When Derrick Rose splashed a step-back three with 1:07 to go in last night’s Timberwolves-Lakers game, it left the Lakers with a one-point lead that felt like a deficit. Rose is a career 30-percent three-point shooter, and that triple was his seventh made three of the game and his third in less than three minutes. He’d been lighting the Lakers up all night, and it seemed inevitable that, at some point in the remaining minute-plus, he’d hit one more to finish them off.

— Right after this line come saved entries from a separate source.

DFT-r2SCAN predicts that TiMnAs (Pnma, No. 62) has a site moments (Ti) of -0.62 μB and a site moments (Mn) of 2.83 μB.
r²SCAN+rVV10 predicts that MnFeTe2 (P-4m2) has a bulk modulus of 20 GPa.
DFT-r2SCAN gives Ba$_2$MgAg$_7$ (P$\bar{4}$m2, No. 115) a quadrupole coupling size (Mg) of 1.54 MHz and a highest NQR line (Mg) of 0.462 MHz.
DFT-r2SCAN predicts that SrGaF$_6$ (Fm$\bar{3}$m, No. 225) has a formation energy of -2.89 eV/atom.
DFT-r2SCAN predicts that Ag$_2$PbBiF$_8$ (P$\bar{1}$, No. 2) has a volume of 15.4 Å³/atom.
DFT-r2SCAN gives BaPtAl$_4$Ge$_2$ (R$\bar{3}$m, No. 166) a reflectance (450 nm) of 44 %, a reflectance (550 nm) of 48 %, a reflectance (633 nm) of 46 % and a reflectance (650 nm) of 44 %.
DFT-r2SCAN predicts that orthorhombic Bi$_2$SiO$_5$ (Cmc2$_1$, No. 36) has a mean Bader charge (Bi) of 2.00 e, a mean Bader charge (Si) of 3.32 e and a mean Bader charge (O) of -1.46 e.
r²SCAN+rVV10 gives ordered In$_{3.5}$Ga$_{0.5}$Bi (C2/c, No. 15) a band centre from the Fermi level (filled shells, Ga 4p) of -3.69 eV, an electrons per atom (filled shells, Bi 6s) of 1.7, a band centre from the Fermi level (filled shells, Bi 6s) of -10.67 eV, an electrons per atom (filled shells, Bi 6p) of 3.1 and a band centre from the Fermi level (filled shells, Bi 6p) of -2.74 eV.
r²SCAN+rVV10 shifted to the HSE06 gap predicts that Na$_3$TmBi$_2$Se$_6$ (C2/m, No. 12) has a refractive index at long wavelengths of 2.86, an electronic permittivity of 8.20, a refractive index at 589 nm of 3.23, a birefringence at long wavelengths of 0.247, a birefringence at 589 nm of 0.391 and an onset of direct absorption at 1 per μm of 2.88 eV.
DFT-r2SCAN gives ZnIn2Ga6 (P2/m) a formation energy of 0.09 eV/atom.
r²SCAN + spin-orbit coupling predicts that KPa(AsO$_4$)$_2$ (P$\bar{3}$m1, No. 164) has a valence spin splitting of 0.00 meV, a valence spin splitting coefficient α of 0.00 eV Å, a conduction spin splitting of 0.00 meV and a conduction spin splitting coefficient α of 0.00 eV Å.
DFT-r2SCAN gives hollandite KIr$_4$O$_8$ (I4/m, No. 87) (remark: metallic, and in good metals electrons carry most of the heat) a bulk over shear modulus of 3.99, a longitudinal sound speed of 4.51 km/s, a transverse sound speed of 1.95 km/s, a mean sound speed of 2.21 km/s, a Debye temperature of 285 K and a minimum lattice thermal conductivity of 0.88 W/(m K).
r²SCAN+rVV10 gives ordered CdTe$_{0.75}$S$_{0.25}$ (Pmn2$_1$, No. 31) an electrons per atom (filled shells, Cd 4d) of 10, a band centre from the valence band top (filled shells, Cd 4d) of -8.21 eV, an electrons per atom (filled shells, Te 5s) of 1.9, a band centre from the valence band top (filled shells, Te 5s) of -10.67 eV, an electrons per atom (filled shells, Te 5p) of 5.1 and a band centre from the valence band top (filled shells, Te 5p) of -1.86 eV.
r²SCAN+rVV10 shifted to the HSE06 gap gives RaSeS$_2$ (P$\bar{4}$2$_1$m, No. 113) a refractive index at 589 nm (across c) of 2.64 and a refractive index at 589 nm (along c) of 2.54.
DFT-r2SCAN predicts that Y$_2$MnPd$_3$Si$_4$ (P$\bar{4}$m2, No. 115) has an electrons per atom (filled shells, Y 4d) of 2.1, a band centre from the Fermi level (filled shells, Y 4d) of -2.70 eV, an electrons per atom (filled shells, Mn 3d) of 5.6, a band centre from the Fermi level (filled shells, Mn 3d) of -3.09 eV, an electrons per atom (filled shells, Pd 4d) of 9.3 and a band centre from the Fermi level (filled shells, Pd 4d) of -4.01 eV.
r²SCAN+U gives NaUBrCl$_4$ (C2/m, No. 12) a hole mass (at 2° from [101]) of 8.2 m_e.
r²SCAN + spin-orbit coupling gives Ba$_2$LaAsO$_6$ (Fm$\bar{3}$m, No. 225) a valence split off energy of 0.018 eV, a valence spin splitting of 0.00 meV, a valence spin splitting coefficient α of 0.00 eV Å, a conduction spin splitting of 0.00 meV and a conduction spin splitting coefficient α of 0.00 eV Å.
r²SCAN+rVV10 predicts that Rb$_2$AcNpSe$_4$ (P2/m, No. 10) has a site moments (Np) of 3.76 μB.
Experiment gives FeIn2S4 (alloy, Fd-3m) a band gap of 1.38 eV (300 K, optical transmission). DFT-HSE06 gives FeIn2S4 (I-42m) a calculated band gap of 2.06 eV.
DFT-r2SCAN predicts that Sc$_8$PtCu$_2$ (C2/m, No. 12) has a plasma frequency of 1.37 eV, a rms Fermi velocity of 1.73 ×10⁵ m/s, a resistivity times mean free path of 48.9 ×10⁻¹⁶ Ω m², a lowest plasma frequency of 1.23 eV, a highest plasma frequency of 1.52 eV and a resistivity times mean free path along best axis of 36.6 ×10⁻¹⁶ Ω m².
DFT-r2SCAN gives ordered Mg$_{0.25}$Zn$_{0.75}$Rh (R$\bar{3}$m, No. 166) a plasma frequency of 6.33 eV, a rms Fermi velocity of 6.65 ×10⁵ m/s, a resistivity times mean free path of 8.51 ×10⁻¹⁶ Ω m², a lowest plasma frequency of 6.19 eV, a highest plasma frequency of 6.40 eV and a resistivity times mean free path along best axis of 8.38 ×10⁻¹⁶ Ω m².
r²SCAN+U gives Cu2SbF8 (C2/m) a states at the Fermi level of 0.16 per eV per atom.
DFT-HSE06 predicts that C$_{12}$H$_{16}$Br$_2$CuN$_4$O$_2$ (P$\bar{1}$, No. 2) has a sizes of the largest moments within atomic spheres (Cu) of 0.65 μB.
r²SCAN+rVV10 gives NdNpO$_2$I$_2$ (P4mm, No. 99) a mean electron effective mass of 5.50 m_e.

Who knows what the Lakers discussed in the ensuing timeout, or how exactly they planned on protecting or extending their teeny and endangered lead. Whatever they had in mind, I doubt it looked much like this:
That’s a hilarious, nearly minute-long tip-drill of a possession; I urge you to watch it in its entirety. The Lakers miss all three of the shots they get up—and ornery 36-year-old Tyson Chandler, signed literally one day prior after the Phoenix Suns bought him out of his contract, just keeps getting them the damn ball back. LeBron James clangs a long three-pointer over Karl-Anthony Towns, and Chandler, tangled with poor hapless Andrew Wiggins under the rim, sneaks a hand out to slap the rebound out past halfcourt. Kyle Kuzma bricks an uncontested look from the corner, and Wiggins and Rose are too occupied with wrestling Chandler to be able to control the rebound, knocking it out of bounds and back to the Lakers. After the inbound, LeBron, gassed and completely out of ideas, pumps up a dead-legged 29-footer over Wiggins … and there’s Chandler, untangling his limbs from Towns’s just long enough to volleyball-slap the ball back out to halfcourt, fucking again. At that point, with less than a single shot-clock’s worth of time left to play, the Wolves had no choice but to foul intentionally.
Kuzma made just one of two free-throws, and the Lakers still had to survive Rose missing a reasonably open look at a three-pointer that would have given the Wolves a lead with less than four seconds to play. So crediting Chandler, or just this one bonkers marathon possession, for the win is probably a little too much of a stretch to attempt in earnest. I won’t attempt it, but I will say that I just really enjoy the fact that, over a stretch of play during which he interacted directly with either the ball or the person handling it for a grand total of like a nanosecond, Tyson Chandler just about assured victory for a team he’d been on for all of a single day.
Chandler can’t really do much of the stuff that once made him an all-star, a DPOY, and, as ESPN’s Zach Lowe put it, “the guy who damn near invented the modern archetype of rim-running, lob-catching center.” He can’t throw down alley-oops from outer space; he for sure can’t do the thing he used to do, what feels like a thousand years ago, where he’d jump to contest a shot and then instantly pogo-jump a second time to haul in the rebound. But those infuriating volleyball offensive rebounds are vintage Tyson Chandler, too, and that’s a more durable skill. Anti-gravitational leaping ability wanes with time and back injuries, but absurdly long arms are forever. After just one day on the job, he’s already used them to help deliver his new team a win.